Running on Sprint Nextel's high-speed data network, Kindle bridges the gap between the perpetual connectivity of a mobile phone and the sporadic connectivity - but superior form factor - of a laptop. There's no need to plug into a computer, the battery will last two weeks, and there are no connection fees. And buying a book is a snap. Freed considered slower connections, like a pager network or 2G, but ultimately determined that 60-second downloads would spur impulse purchases. See an interesting author speak on The Daily Show? You can start reading the book before the interview's over.

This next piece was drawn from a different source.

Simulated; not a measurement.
{"formula": "CdZn2Te3", "space_group": "Cc", "property": "point defect", "of": {"defect": "Te vacancy", "site": ["Te", "4a", 0.133, 0.2598, 0.8716]}, "method": {"name": "r²SCAN+rVV10 supercell at one k-point, searched from several starting structures in PBEsol, corrected for its size, and set against HSE06's band edges", "program": "VASP 6.6.1, with our DFT code for the band edges and the permittivity, and pydefect 0.10.1 for the correction", "known_error": "Seven anion vacancies' levels were 0.6 eV from measured ones on average; formation energies were 0.5 eV off for Schottky and Frenkel pairs, nearly all in halides, and a like calculation of neutral oxygen vacancies was 0.8 eV off."}, "notes": ["Charges from +2 to −4 were calculated, in a supercell of 48 atoms whose images lie 11.6 Å apart. There, at one mean-value k-point, away from Γ, VASP relaxed 25 defect structures with PBEsol, and then, with r²SCAN+rVV10, the best at each charge that the defect held. A relaxation stops, often at its first step in the second functional, once it is predicted to gain under 4 meV more in the first or 8 meV in the second, and that gain is counted. One that runs out of steps may have up to 50 meV left. The size correction (after Kumagai and Oba) uses a static permittivity of 10.4 to 10.5 by axis. Of three sites it is on the one that is lowest at a charge of +2, by 0.01 and 0.05 eV in PBEsol. Its other charges were started only there, and on another site its levels may differ.", "The remaining notes are on the crystal's structure and ground state.", "The gap in r²SCAN+rVV10 is typically 20 to 30% too narrow, by our tests.", "With spin–orbit coupling a gap in r²SCAN+rVV10 is usually too narrow, so it needn't be nearer the real one than the gap without."], "caution": "Some of these results are doubtful; see the notes after them.", "values": {"host_band_gap_eV": 2.01, "stable_charges": [2, 0, -2], "further_charges_may_be_stable": true, "transition_levels": [{"charges": "+2/0", "above_valence_band_eV": 0.76, "below_conduction_band_eV": 1.25}, {"charges": "0/-2", "above_valence_band_eV": 1.49, "below_conduction_band_eV": 0.52}], "formation_energy_with_fermi_level_at_valence_band_top_eV": {"+2": 0.61, "+1": 1.77, "0": 2.13, "-1": 3.85, "-2": 5.12, "-3": 7.56, "-4": 9.78}, "formation_energy_with_fermi_level_in_mid_gap_eV": 2.13, "growth_for_these_energies": {"favours_the_defect": "most", "chemical_potentials_from_elements_at_0_K_eV": {"Te": -1.03}, "in_equilibrium_with": ["the phases into which the crystal would decompose, in its place", "elemental Cd", "solid CdTe from the Materials Project"]}, "opposite_growth": {"chemical_potentials_from_elements_at_0_K_eV": {"Te": 0.0}, "in_equilibrium_with": ["the phases into which the crystal would decompose, in its place", "elemental Te"], "adds_to_formation_energy_eV": 1.03}, "capture_of_a_carrier": {"charge_before": 1, "captures": "hole", "zero_phonon_line_eV": 1.16, "relaxation_energy_eV": 0.96, "mean_phonon_energy_meV": 9, "huang_rhys_factor": 111.4, "classical_barrier_to_nonradiative_capture_eV": 0.01, "emission_peak_if_radiative_eV": null, "emission_width_at_300_K_eV": null}}, "structure": {"cell": {"a": 7.614, "b": 13.23, "c": 7.596, "beta": 109.18}, "sites": [["Cd", "4a", 0, 0.086, 0], ["Zn", "4a", 0.0006, 0.4169, 0.0019], ["Zn", "4a", 0.0008, 0.2542, 0.5026], ["Te", "4a", 0.1092, 0.4183, 0.3699], ["Te", "4a", 0.133, 0.2598, 0.8716], ["Te", "4a", 0.1357, 0.0927, 0.3904]], "relaxed_in": "r²SCAN+rVV10", "starting_structure": "a calculated one from the Alexandria database"}, "ground_state": {"method": "r²SCAN+rVV10", "program": "our DFT code", "energy_above_hull_meV_per_atom": 5, "magnetic_order": "none"}, "notes_on_the_results": {"notes": ["Aligned by the mean electrostatic potential, HSE06's valence-band top lies 0.25 eV below r²SCAN+rVV10's, and its conduction-band bottom 0.21 eV above r²SCAN+rVV10's, whose gap is 1.56 eV with the supercell's settings. These values leave out spin–orbit coupling, which narrows the ground state's gap by 0.27 eV. Unless it is said below, a deep level stays put while those edges move, so its depth changes by that edge's shift.", "The level (+2/0) takes more than one electron at once (negative U), and there the charge +1 lies 0.40 eV higher. The level (0/−2) takes more than one electron at once (negative U), and there the charge −1 lies 0.22 eV higher.", "At a charge of +2, its 3 nearest Zn (at first 2.65 Å away) move about 0.65 Å outwards, and its nearest Cd (at first 2.81 Å away) moves about 0.65 Å outwards. At a charge of 0, one Cd atom nearby moves 1.2 Å towards the site, and then has 1 Zn at 2.67 Å and 3 Te at 3.04 to 3.21 Å. At a charge of −2, one Cd atom nearby moves 1.2 Å towards the site, and then has 1 Zn at 2.65 Å and 3 Te at 3.09 to 3.20 Å.", "At a charge of −4 it or the atoms near it can rearrange, but the best such structure that was found misses being stable by 0.64 eV where it comes nearest: one Zn atom nearby moves 1.9 Å towards the site, and then has 2 Zn at 2.47 Å, 1 Cd at 2.81 Å and 1 Te at 2.81 Å.", "These energies put the crystal 5 meV per atom above its competing phases of other formulas, which is within the functional's error, so it is taken as level with them, which narrows the chemical potentials' range or fixes them.", "At a charge of +1 the defect can capture a hole from the valence-band top, which frees 1.16 eV. The atoms then move, by 13.9 amu^½ Å in mass-weighted distance, and give 0.96 eV to phonons, so the emission peaks at 0.20 eV. Of that relaxation, 0.09 eV is the correction for the cell's size, mostly for the ions' polarisation beyond it. The motion and its forces are only those within the cell. By the forces that set off that motion, the phonons' mean energy is 9 meV, and so the Huang–Rhys factor is 111. That makes the band 0.21 eV wide at half its height in the cold, and 0.53 eV at 300 K. The two states' parabolas cross 0.01 eV up, which is the classical barrier to capture without light. Any error in HSE06's gap passes into these energies. This capture is at the level (+2/+1), 1.16 eV above the valence-band top and 0.85 eV below the conduction-band bottom. That isn't among the levels above, since the state at a charge of +1 misses being stable by 0.40 eV where it comes nearest. In that state, with one unpaired electron and 47% of the atoms' spin on one Cd, its 3 nearest Zn (at first 2.65 Å away) move about 0.55 Å outwards, and its nearest Cd (at first 2.81 Å away) moves about 0.6 Å inwards. Stiff modes rule the phonons' mean energy, so the Huang–Rhys factor is a lower bound. By these energies so much of what the capture frees goes to phonons that it would hardly give light, so its peak and width are only for information. In our tests in GaN, this method's emission peaks were 0.15 to 0.9 eV too low.", "A separate search, for the crystal's doping limits, found this defect lower, with a formation energy at the valence-band top of 4.82 eV at a charge of −2, though perhaps on another site. So a stable charge or a level may be missing or wrong here.", "The size correction reaches 3.1 eV, so the energy at a charge of −3 and −4 is less sure. Only the nearest neighbours are listed, so longer bonds may be left out."]}, "run_times": {"this_property": ["Our DFT code, r²SCAN single point, 2 runs (12 atoms): 14 s (3×3×3 k-mesh) and 1.9 min (5×5×5 k-mesh) on 4 vCPUs.", "Our DFT code, r²SCAN single point with band energies (12 atoms, 3×3×3 k-mesh, bands at 72 k-points): 14 s on 16 vCPUs (AMD EPYC).", "Our DFT code, r²SCAN single point with band energies (12 atoms, 3×3×3 k-mesh, bands at 5 k-points): 17 s on 4 vCPUs (Intel Xeon Platinum 8488C).", "Our DFT code, HSE06 single point (12 atoms, 3×3×3 k-mesh): 80 s on 16 vCPUs (Intel Xeon).", "Our DFT code, r²SCAN single point with band energies (12 atoms, 4×4×4 k-mesh, bands at 4 k-points): 27 s on 4 vCPUs (Intel Xeon Platinum 8488C).", "Our DFT code, r²SCAN DFPT Γ-point phonons, permittivity and Born charges with their ground state (12 atoms, 36 k-points, 135-point k-mesh for the density and further k-points of its own for the field's response): 2.5 min on 16 vCPUs (AMD EPYC).", "pydefect, finite-size charge corrections, 30 runs: 1 to 3 s each on 4 vCPUs (AMD EPYC), summing to 64 s.", "Its runs, timed or not, include those on the perfect crystal, and any on an element, but not those behind its hull of competing phases."]}}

The plan has worked like a charm. For titles where a traditional paper and an electronic Kindle version are available, 35% of sales already come from downloads, Amazon says. That suggests not only that Kindle owners love their devices, but also that they're buying impetuously. And the wireless connectivity, which Amazon provides free to Kindle owners, has helped Amazon blaze ahead of its main competitor, Sony's Reader, which requires users to connect to a computer, la the iPod, to download books.
Emphasis added by me.
Impulse purchases. Impulse pricing.
What part of these two things are difficult to understand?
Here is the beginning of the death knell for traditional print publishing:
Two dollars! Two!
And that's six-hundred and ninety pages!
All of you dying print publishers, I've got news for you. Your mandate has never been to cater to an elite. Reading is supposed to be for the masses.
Keep your prices stupidly high and you'll continue to your stupid demise.